Events

Intergenerational Continuity of Socioeconomic Status and Smoking in the United States

  • 1 Nov 2017

    17:00-18:00, Clay Room, Nuffield College

  • Sociology Seminar   Add to Calendar
Speaker: Dr Lucie Kalousova

This event is part of the Sociology Seminar Series. Details to be confirmed.

This study draws on past evidence of parental influence on children’s smoking and health lifestyles theory and examines how the association between parental and adult child smoking may be modified by the adult child’s socioeconomic attainment and mobility in the United States. Using data collected by the Panel Study of Income Dynamics in 1968, 1986, and 2011 and employing coarsened exact matching, I find that having a smoking parent as a child is associated with a 9 to 10 percentage increase in the probability of smoking as an adult in 1986 and 2011, respectively.
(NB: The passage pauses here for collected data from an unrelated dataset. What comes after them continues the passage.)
LaYO3 (P-6m2)
functional: r2SCAN+D3(BJ)
relative permittivity εr (electronic contribution, averaged over directions): 3.377
mean long-wavelength refractive index: 1.838
optical anisotropy Δn (ne − no): 0.225

KGeH3 (#11)
functional: r2SCAN+D3(BJ)-ATM
relative permittivity εr (electronic contribution, averaged over directions): 3.628
mean long-wavelength refractive index: 1.905

zinc-blende MgTe
functional: PBEsol
relative permittivity εr (electronic contribution, averaged over directions): 5.583
mean long-wavelength refractive index: 2.363
optical anisotropy Δn (ne − no): 0.000

Rb2Li2Cd2SeS3 (C2)
functional: PBEsol
relative permittivity εr (electronic contribution, averaged over directions): 4.780
mean long-wavelength refractive index: 2.186

BaYAgSTeSe (#36)
functional: r2SCAN
relative permittivity εr (electronic contribution, averaged over directions): 6.797
mean long-wavelength refractive index: 2.607

Sr3La4O9 (#146)
functional: r2SCAN
relative permittivity εr (electronic contribution, averaged over directions): 3.791
mean long-wavelength refractive index: 1.947
optical anisotropy Δn (ne − no): -0.011

SrMg2Hf2O7 (#139)
functional: AK13
relative permittivity εr (electronic contribution, averaged over directions): 3.594
mean long-wavelength refractive index: 1.896
optical anisotropy Δn (ne − no): -0.050

SrZrBi2O8 (#12)
functional: r2SCAN
remark: doubtful
relative permittivity εr (electronic contribution, averaged over directions): 5.440
mean long-wavelength refractive index: 2.332

RbGaGeBr6 (P312), on the lattice of RbScGeBr6
functional: r2SCAN
relative permittivity εr (electronic contribution, averaged over directions): 3.422
mean long-wavelength refractive index: 1.850

AuGaSnS4 (#82)
functional: PBEsol
remark: doubtful
relative permittivity εr (electronic contribution, averaged over directions): 9.215
mean long-wavelength refractive index: 3.036

Sc2GaAl3P6 (#157)
functional: PBEsol
relative permittivity εr (electronic contribution, averaged over directions): 9.333
mean long-wavelength refractive index: 3.055

CsKGa2S4 (#97)
functional: r2SCAN
relative permittivity εr (electronic contribution, averaged over directions): 4.203
mean long-wavelength refractive index: 2.050
optical anisotropy Δn (ne − no): 0.242

CaZn3O4 (#38)
functional: PBEsol
remark: doubtful
relative permittivity εr (electronic contribution, averaged over directions): 4.475
mean long-wavelength refractive index: 2.115

Ba2NF (#166), +2.4% (0001) biaxial strain
functional: r2SCAN
remark: doubtful
relative permittivity εr (electronic contribution, averaged over directions): 4.856
mean long-wavelength refractive index: 2.204

SrZrAsPO8 (Cm)
functional: r2SCAN
relative permittivity εr (electronic contribution, averaged over directions): 3.013
mean long-wavelength refractive index: 1.736

Sr4As2ClBr (#10)
functional: EV93
relative permittivity εr (electronic contribution, averaged over directions): 5.116
mean long-wavelength refractive index: 2.262

Be3HgTe4 (#215), +3% (110) biaxial strain
functional: PBEsol
remark: doubtful
relative permittivity εr (electronic contribution, averaged over directions): 9.392
mean long-wavelength refractive index: 3.065

BeHgZnSe3 (#44)
functional: PBEsol
remark: doubtful
relative permittivity εr (electronic contribution, averaged over directions): 8.758
mean long-wavelength refractive index: 2.959

CsISO2 (#8)
functional: r2SCAN
relative permittivity εr (electronic contribution, averaged over directions): 3.225
mean long-wavelength refractive index: 1.796

SrZnC2N4 (Cmcm)
functional: PBEsol
relative permittivity εr (electronic contribution, averaged over directions): 3.647
mean long-wavelength refractive index: 1.910

AlGaTe3 (Cc)
functional: PBEsol
remark: doubtful
relative permittivity εr (electronic contribution, averaged over directions): 10.35
mean long-wavelength refractive index: 3.217

Sr2Ca4P3At3 (C2/m)
functional: r2SCAN
relative permittivity εr (electronic contribution, averaged over directions): 5.599
mean long-wavelength refractive index: 2.366

SrMg2H6 (#123), pressure: 8 GPa
functional: PBEsol
relative permittivity εr (electronic contribution, averaged over directions): 3.968
mean long-wavelength refractive index: 1.992
optical anisotropy Δn (ne − no): -0.134

Mg2Cd4S3Se3 (#156)
functional: r2SCAN+D3(BJ)
relative permittivity εr (electronic contribution, averaged over directions): 5.173
mean long-wavelength refractive index: 2.275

Simulation summary

Q: What does PET-OMat-S (machine-learned potential) give for Bi2 Ga1 In2 P1 (P3m1) (remark: metallic, and in good metals electrons carry most of the heat; the lattice part leaves out scattering by electrons, so may be too high)?
A: The lowest optical phonon at the zone centre (negative if imaginary) is 21.78 cm⁻¹, the mean lattice thermal conductivity at 300 K is 1.773 W/(m K), the lattice thermal conductivity across the c axis at 300 K is 1.939 W/(m K), the lattice thermal conductivity along the c axis at 300 K is 1.441 W/(m K) and the mean lattice thermal conductivity at 300 K with a single isotope of each element is 1.776 W/(m K).

Q: What does GFN1-xTB (tight binding) give for Al2 As3 Ga1 (P3m1) (biaxial ε∥ = -2%, (10-10) plane)?
A: The energy relative to the unstrained cell is 6.414 meV/atom and the mean in-plane stress, positive in tension is -2.322 GPa.

Q: What does optPBE-vdW give for Ta3Nb3As3SbP2 (C2)?
A: The energy of mixing from TaNbAsP and TaNbAsSb in the Imm2 structure is 41.89 meV/atom.

Q: What does AM05 give for As1 Ni5 Si1 (P4/mmm) (constrained to the Ni5GaAs lattice)?
A: The theoretical band gap is 0.00 eV.

Q: What does PET-OMat-S (machine-learned potential) give for Ag1 La2 Sr1 (P4mm)?
A: The volume is 35.3 Å³/atom.

Task: estimate the DFT-HSE06 result for Al1 Ga2 In1 Sb4 (Amm2).
Answer: theoretical band gap 0.74 eV

Task: estimate the MACE-MPA-0 (machine-learned potential) result for Ag1 Ni1 Te1 (P4/nmm).
Answer: bulk modulus 63 GPa

Q: What does optB88-vdW give for F4 H2 Hg1 (C2/m) (at 3 gigapascals) (remark: without LO-TO splitting)?
A: The highest zone-center phonon frequency is 1845 cm-1.

Q: What does DFT-PBEsol give for Cl4 In2 Rb1 Tl1 (P2/m)?
A: The lowest optical phonon at the zone centre (negative if imaginary) is -38.86 cm⁻¹, the mean electronic relative permittivity is 4.301 and the long-wavelength refractive index (mean over directions) is 2.074.

Task: estimate the PET-OMAD-S (machine-learned potential) result for Pt1 Rh1 Ru1 V1 (Pmmm).
Answer: volume 13.5 Å³/atom

Task: estimate the HSE03 result for TaIn2 (P4/mmm).
Answer: volume 21.5 Å³/atom

Task: estimate the DFT-r2SCAN result for Ba2 Co1 Cu2 O2 Se2 (I4/mmm) (remark: doubtful).
Answer: shear modulus (Hill average) 21.51 GPa, Young's modulus (Hill average) 58.61 GPa, elastic constant C11 128.2 GPa, elastic constant C12 32.69 GPa, elastic constant C13 56.20 GPa and elastic constant C33 94.36 GPa

Q: What does DSH give for K2TlAsCl6 (R3)?
A: The theoretical smallest direct gap is 3.887 eV.

Task: estimate the M06-SX result for ZrPt2S2Te4 (P3m1).
Answer: theoretical band gap 0.00 eV

Q: What does MS1 give for C1 Ge1 Si6 (R3m) (at 5 gigapascals)?
A: The density of states within about 0.2 eV of the Fermi level is 0.029 states/eV per atom.

Q: What does DFT-HSE06 give for Br2 Cl4 Cs1 Li1 Sn1 (C2)?
A: The formation energy is -1.45 eV/atom.

Task: estimate the DFT-r2SCAN result for In4 La3 S12 Y1 (Pm).
Answer: mean distance from Y to its 6 nearest neighbours 2.832 Å and mean distance from La to its 6 nearest neighbours 2.952 Å

Q: What does AM05 give for LaCu2InO4 (P-3m1)?
A: The volume is 16.0 Å³/atom.

Task: estimate the RS-DDH result for K1 P1 Sr1 (F-43m).
Answer: theoretical band gap 2.20 eV

Q: What does DFT-HSE06 give for Cd1 Pb3 S1 Te3 (Amm2) (constrained to the Pb3ZnSTe3 lattice)?
A: The theoretical band gap is 0.92 eV.

Task: estimate the HSEsol result for HfZrSi2O8 (I-4) (-1.2% biaxial strain in the (001) plane).
Answer: theoretical band gap 6.10 eV

Task: estimate the DFT-HSE06 result for Ir1 Rh5 (P4/mmm).
Answer: density of states within about 0.2 eV of the Fermi level 0.871 states/eV per atom

Q: What does DFT-r2SCAN give for BaCaZnTe3 (Cmcm)?
A: The mean electronic relative permittivity is 6.392 and the long-wavelength refractive index (mean over directions) is 2.528.

Q: What does AM05 give for Cd2 Hg2 Mg1 S5 (R3m)?
A: The theoretical smallest direct gap is 0.495 eV.

Task: estimate the DFT-HSE06 result for Co2 Ni3 Rh1 Zn6 (Immm).
Answer: volume 12.0 Å³/atom

Q: What does PET-MAD-S 1.6 (machine-learned potential) give for Ge1 Si1 Ta2 V2 (P4mm) (remark: without LO-TO splitting)?
A: The highest zone-center phonon frequency is 413 cm-1.

Task: estimate the DFT-HSE06 result for Ba2 I1 O5 (C2) (constrained to the Sr2O5I lattice).
Answer: theoretical band gap 0.00 eV

Task: estimate the DFT-r2SCAN result for C2 Co1 Lu1 (Amm2) (+2.25% shear deformation between [001] and [010]).
Answer: mean distance to the nearest neighbour 1.797 Å, shortest distance from C to its first shell of neighbours 1.376 Å and longest distance from C to its first shell of neighbours 1.376 Å

Task: estimate the DFT (LDA) result for ordered Zn0.8Hg0.2O (I4/m).
Answer: elastic constant C33 286.8 GPa, elastic constant C44 69.37 GPa, Poisson's ratio (Hill average) 0.344, longitudinal speed of sound in a polycrystal 5.703 km/s, transverse speed of sound in a polycrystal 2.784 km/s and elastic Debye temperature 428.9 K

Q: What does DFT-PBEsol give for Cd1 N2 Si1 (I-42d) (biaxial ε∥ = -1.5%, (001) plane)?
A: The volume is 11.6 Å³/atom.

Task: estimate the EAM (force field) result for Pt1 Ti1 Zr2 (P4/mmm).
Answer: bulk modulus 126 GPa

Task: estimate the DFT-r2SCAN result for Ca1 Li2 Na2 P2 (R-3m) (under uniaxial strain of -2.4% in the [1-100] direction).
Answer: static dielectric constant 13.7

Within DFT (r2SCAN), a neutral Al-on-As antisite in GaAl3P2As2 (P-4m2) (32-atom cell, from the pure elements) (remark: doubtful) is found to have a ΔE_f of 4.00 eV.
Substitutional Bi on the Se site (site 4 of 4) in In3GaTe2Se2 (P3m1, trigonal) (1 out of 12) was studied in PBEsol+D3(BJ) (remark: doubtful), where its net magnetic moment of the simulation cell (spin only) equals 0.312 μ_B and its max. atomic spin moment m_s equals 0.033 μ_B.
Substitutional Cu on the Zn site (site 1 of 7) in MgZn7O8 (R3m, rhombohedral) (1 out of 21) was studied in DFT (r2SCAN), where its a equals 3.223 Å, its cell length c equals 63.01 Å, its mean dopant–neighbour distance over the 4 closest atoms equals 1.974 Å and its relative change in volume per atom equals -0.202 %.
Substitutional Sr on the Sc site in orthorhombic perovskite YScO3 (1 out of 8) was studied in DFT (r2SCAN), where its net magnetic moment of the simulation cell (spin only) equals 1 μ_B and its max. atomic spin moment m_s equals 0.582 μ_B.
Within DFT (r2SCAN), a neutral Sn-on-In antisite defect in BaPt2InSn (P-1, triclinic) (supercell size: 30 atoms) is found to have a mean radial shift ⟨Δr⟩ of the defect's first neighbours (negative if inward) of -0.035 Å and a maximum atomic displacement in the host lattice of 0.043 Å.
A neutral O interstitial in LiCaGaF6 (P312) (27-atom cell, from the pure elements) was studied in DFT (r2SCAN), where its ΔE_f equals 2.75 eV.
Fr2Ni3Te4 (Fmmm, orthorhombic) was studied in DFT (r2SCAN), where its average electron effective mass equals 0.74 m_e.
The neutral Se vacancy (site 4 of 7) in Cd6HgSe7 (R3m, rhombohedral) (42-atom supercell, referenced to the pure elements) was studied in DFT-PBEsol, where its ΔE_f equals 2.66 eV.
Substitutional C on the N site in Mn3SnN (Pm-3m, cubic) (1 out of 7) was studied in hybrid DFT (HSE06), where its net magnetic moment of the simulation cell (spin only) equals 68.28 μ_B and its max. atomic spin moment m_s equals 3.077 μ_B.
MgNb2Ir3 (P4/mmm, tetragonal) was studied in PET-OMAD-S (machine-learned potential), where its volume equals 15.4 Å³/atom.
Mo substituting for Zr (8-fold site) in Zr5Ge4 (P63/mcm) (1 in 20) was studied in r2SCAN+SOC (remark: doubtful), where its ΔE_sub equals 1.04 eV.
Within DFT (LDA), Hf5Se7Te3 (P3m1, trigonal) is found to have a density of states within about 0.4 eV of the Fermi energy of 0.226 states/eV per atom.
Within hybrid DFT (HSE06), Rh substituting for Au in Au (Im-3m) (1 in 32) is found to have a ΔE_sub of 0.61 eV.
Within EV93, a nanosheet of HfSeHBr (remark: doubtful) is found to have an electron affinity χ of 3.43 eV.
Substitutional Cu on the Zn site in Sr4Zn (I4/mmm, tetragonal) (1 out of 5) was studied in DFT-PBEsol, where its density of states within about 0.4 eV of the Fermi energy equals 1.086 states/eV per atom.
The (001) face of LaIrIn2 (Cmcm, orthorhombic) (12.2 Å slab) was studied in DFT-PBEsol, where its E_vac − E_F equals 3.86 eV.
Within PBEsol+DMFT, the (010) face of VMoO5 (Cm, monoclinic) (5.6 Å slab) is found to have a highest long-lived on-site d-electron moment in the paramagnetic (PM) phase of 0.278 μ_B, a maximum equal-time d-shell moment of 1.583 μ_B and a quasiparticle mass enhancement factor m*/m_b of 1.444.
Within DFT (r2SCAN), Mg3V2O8 (R-3m) is found to have a G_VRH of 70.80 GPa, a VRH Young's modulus of 178.8 GPa, a C11 of 210.5 GPa, a C12 of 69.63 GPa, a C13 of 83.49 GPa and a C33 of 241.4 GPa.
VSn (P6/mmm, hexagonal) was studied in DFT (r2SCAN) (remark: doubtful: the average over energy may be far from the value at the Fermi level itself, and can even change the other way), where its density of states within about 0.2 eV of the Fermi energy equals 0.763 states/eV per atom.
The (110) face of VW2GeSi5 (I4mm, tetragonal) (4.5 Å slab) was studied in DFT (r2SCAN), where its ⟨d_NN⟩ equals 2.502 Å, its film thickness t from the outermost nuclear positions equals 3.058 Å and its minimum distance between any two atoms equals 2.383 Å.
Within DFT (r2SCAN), substitutional Se on the Br site (6-fold site) in RbLiBr2 (P4/nmm, tetragonal) (1 out of 16) is found to have a net magnetic moment of the simulation cell (spin only) of 1 μ_B and a max. atomic spin moment m_s of 0.577 μ_B.
Within DFT (r2SCAN), KNaLiAu3P2 (R3m, rhombohedral) is found to have a volume of 22.6 Å³/atom.
The (100) face of CsK2AsO4 (I-42m, tetragonal) (6.4 Å slab) was studied in DFT-PBEsol, where its γ_surf equals 0.28 J m⁻².
Within OFR2, the (110) surface of WO2 (Fm-3m) (6.9 Å film) is found to have a density of states within about 0.2 eV of the Fermi energy of 0.668 states/eV per atom.
Within DFT (r2SCAN), a neutral Zn-on-Cu antisite defect (site 2 of 6) in Mg3Cu8Zn (Cm, monoclinic) (36-atom supercell, referenced to the pure elements) is found to have a ΔE_f of -0.22 eV.
Within SCAN, InGaSSe (Pmn21) (remark: doubtful: it includes the strain energy of another functional's geometry) is found to have a formation energy of -0.57 eV per atom.
CaFeGaO4 (Cmcm, orthorhombic) was studied in hybrid DFT (HSE06), where its calculated maximum gap around the Fermi energy equals 4.155 eV, its calculated energy gap between occupied and unoccupied states equals 4.155 eV and its max. atomic spin moment m_s equals 3.963 μ_B.
InGa5S8 (P2/m, monoclinic) was studied in DFT (LDA), where its calculated VBM–CBM gap equals 0.00 eV.
Substitutional Ga on the Si site in Fe6AlSi (P4/mmm, tetragonal) (1 out of 4) was studied in PET-OMat-S (machine-learned potential), where its ΔE_sub equals 0.61 eV.
Within hybrid DFT (HSE06), the (100) face of PtAu3In2 (C2/m, monoclinic) (12.7 Å slab) (remark: doubtful: it includes the strain energy of another functional's geometry) is found to have a γ_surf of 0.87 J m⁻².
ThIrSi3 (I4mm) was studied in DFT-PBEsol, where its density of states within about 0.2 eV of the Fermi energy equals 0.409 states/eV per atom.
Within DFT (r2SCAN), the neutral F vacancy (site 3 of 5) in BaAgF5 (P-1, triclinic) (28-atom supercell, referenced to the pure elements) (remark: doubtful: a label or description may not fit the structure that was computed) is found to have a ΔE_f of 1.81 eV.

Q: What does HISS give for Cs2MoCl5 in P4/mmm (remark: not the ground state; doubtful)?
A: The effective mass of electrons is 0.48 mₑ.

Task: estimate the r2SCAN+SOC result for Rb3TlCl4 in I4/mmm.
Answer: E_f -1.94 eV/atom

Q: What does DFT-r2SCAN give for Ta2Ni3Rh in R-3m (remark: doubtful: the average over energy may be far from the value at the Fermi level itself, and can even change the other way)?
A: The density of states within about 0.2 eV of the Fermi energy is 1.127 states/eV per atom.

Task: estimate the r2SCAN+D3(BJ) result for AgAlS2 in P3m1 (+1% biaxial strain in (10-10), no Poisson relaxation).
Answer: energy relative to the unstrained structure 2.443 meV per atom and mean biaxial stress (tension positive) 2.109 GPa

Task: estimate the optB88-vdW result for TiNbCN in P21/m (remark: doubtful: it includes the strain energy of another functional's geometry).
Answer: E_f -1.36 eV/atom

Q: What does DFT-r2SCAN give for VAu7 in Fm-3m (in the VRh7 lattice) (remark: without LO-TO splitting)?
A: The highest-frequency Γ mode without LO–TO splitting is 304 1/cm.

Task: estimate the DFT-PBEsol result for Mg3Hg2Te5 in R3m (at 2 GPa).
Answer: mean atomic volume 32.2 Å^3/atom

Task: estimate the DFT-r2SCAN result for Eu2Rh4AsP3 in Amm2.
Answer: spin polarization ratio near the Fermi energy 27.49 %, G_VRH 66.10 GPa, VRH-averaged elastic modulus E 169.3 GPa, largest local magnetic moment (spin contribution) 6.725 Bohr magnetons, Poisson's ratio from the Hill-averaged bulk and shear moduli 0.281 and longitudinal sound velocity v_l (polycrystalline) 4.941 km/s

Q: What does PET-OMat-S (machine-learned potential) give for La2O2Se in P-3m1 (under 2 GPa)?
A: The mean κ_lat (T = 300 K) is 9.198 W/(m K), the lattice thermal conductivity κ_⊥ (normal to c) at 300 K is 9.843 W/(m K), the c-axis κ_lat at 300 K is 7.907 W/(m K) and the Tr(κ_L)/3 at 300 K with zero isotopic mass variance is 9.372 W/(m K).

Q: What does DFT-PBEsol give for Zr2InS in R3m?
A: The ⟨ρλ⟩ (orientational average) is 16.88 10⁻¹⁶ Ω m², the resistivity–mean free path product in the basal plane is 13.24 10⁻¹⁶ Ω m², the out-of-plane (c-axis) ρλ product is 37.50 10⁻¹⁶ Ω m², the Poisson's ratio from the Hill-averaged bulk and shear moduli is 0.288, the longitudinal sound velocity v_l (polycrystalline) is 5.213 km/s and the polycrystalline transverse sound velocity is 2.843 km/s.

Task: estimate the DFT-r2SCAN result for MoGe2 in P6222.
Answer: lowest zone-center optical phonon frequency (negative if imaginary) 126.8 1/cm

Task: estimate the SOGGA11 result for MoNb6In in Pm-3 (remark: doubtful).
Answer: density of states within about 0.2 eV of the Fermi energy 0.772 states/eV per atom

Task: estimate the vdW-DF3-opt2 result for NbAs in I41md (+2% biaxial strain in (110), no Poisson relaxation).
Answer: lowest zone-center optical phonon frequency (negative if imaginary) 139.3 1/cm

Q: What does DFT-PBEsol give for Ge5Si in P21?
A: The harmonic mean of the directional hole effective masses is 0.232 mₑ, the G_VRH is 49.19 GPa, the VRH-averaged elastic modulus E is 117.2 GPa, the Poisson's ratio from the Hill-averaged bulk and shear moduli is 0.191 and the empirically predicted hardness H_V is 7.427 GPa.

Q: What does PET-OMAD-S (machine-learned potential) give for In4PSb3 in Amm2?
A: The G_VRH is 20.54 GPa, the VRH-averaged elastic modulus E is 53.80 GPa, the Poisson's ratio from the Hill-averaged bulk and shear moduli is 0.310, the empirically predicted hardness H_V is 3.101 GPa, the longitudinal sound velocity v_l (polycrystalline) is 3.671 km/s and the polycrystalline transverse sound velocity is 1.927 km/s.

Q: What does vdW-DF-cx give for Pd2Si in I4/mmm?
A: The density of states within about 0.4 eV of the Fermi energy is 0.461 states/eV per atom.

Task: estimate the DFT-PBEsol result for beta-cristobalite SiO2 in I-42d (uniaxially strained by -1% along [110]).
Answer: energy relative to the unstrained structure 0.401 meV per atom and σ_uniaxial (tensile > 0) -0.460 GPa

Q: What does DFT-PBEsol give for Cu2HgGeS2Te2 in Fmm2?
A: The lowest zone-center optical phonon frequency (negative if imaginary) is 26.30 1/cm.

Task: estimate the DFT-HSE06 result for SiGe3C4 in Pm.
Answer: E_f 0.94 eV/atom

Q: What does DFT-PBEsol give for ScCuSe2 in P-421m?
A: The effective mass of electrons is 0.41 mₑ.

Task: estimate the DFT-PBEsol result for Bi2Se3 in P21/m (ε_biax = -3% in the (100) plane) (remark: without LO-TO splitting).
Answer: highest-frequency Γ mode without LO–TO splitting 179 1/cm
In experiments on unstrained Bi2Se3 (R-3m), the highest zone-centre phonon is 174.5 cm⁻¹ (single crystal, Raman scattering).

Q: What does DFT-PBEsol give for Mn3CoB2 in Fmm2?
A: The B_0 is 313 GPa.

Q: What does DFT-HSE06 give for Cu2SbTe in Amm2?
A: The E_f is 0.00 eV/atom.

Q: What does WC give for InBi in P4/nmm (sheared by +1.5% between the [100] and [001] axes)?
A: The density of states within about 0.2 eV of the Fermi energy is 0.274 states/eV per atom and the average band velocity magnitude at E_F is 6.533 10⁵ m/s.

However, the parental treatment effect is attenuated to 7 and 5 percentage point and no longer statistically significant in 2011, after accounting for the adult child’s own socioeconomic attainment. Children of 1968 parents interviewed in 1986 are more likely to reproduce their parents’ smoking behavior if they maintain their parents’ socioeconomic position or are downwardly mobile than if they are upwardly mobile. The largest effect of parents’ smoking is observed for the 1986 adult children who are intergenerationally downwardly mobile: (1) from the second-lowest to the lowest income tertile, (2) from college to less than college education, and (3) from skilled occupation to unskilled. For children of 1986 parents measured in 2011, the transmission pattern varies less by specific socioeconomic category, but adult children who are downwardly mobile with respect to parental education show a larger association of parental smoking with their own behavior than those who maintain their parents’ education or are upwardly mobile. The findings highlight the importance of jointly considering individual risk factors and social structural explanations for the persistence of health behavior disparities.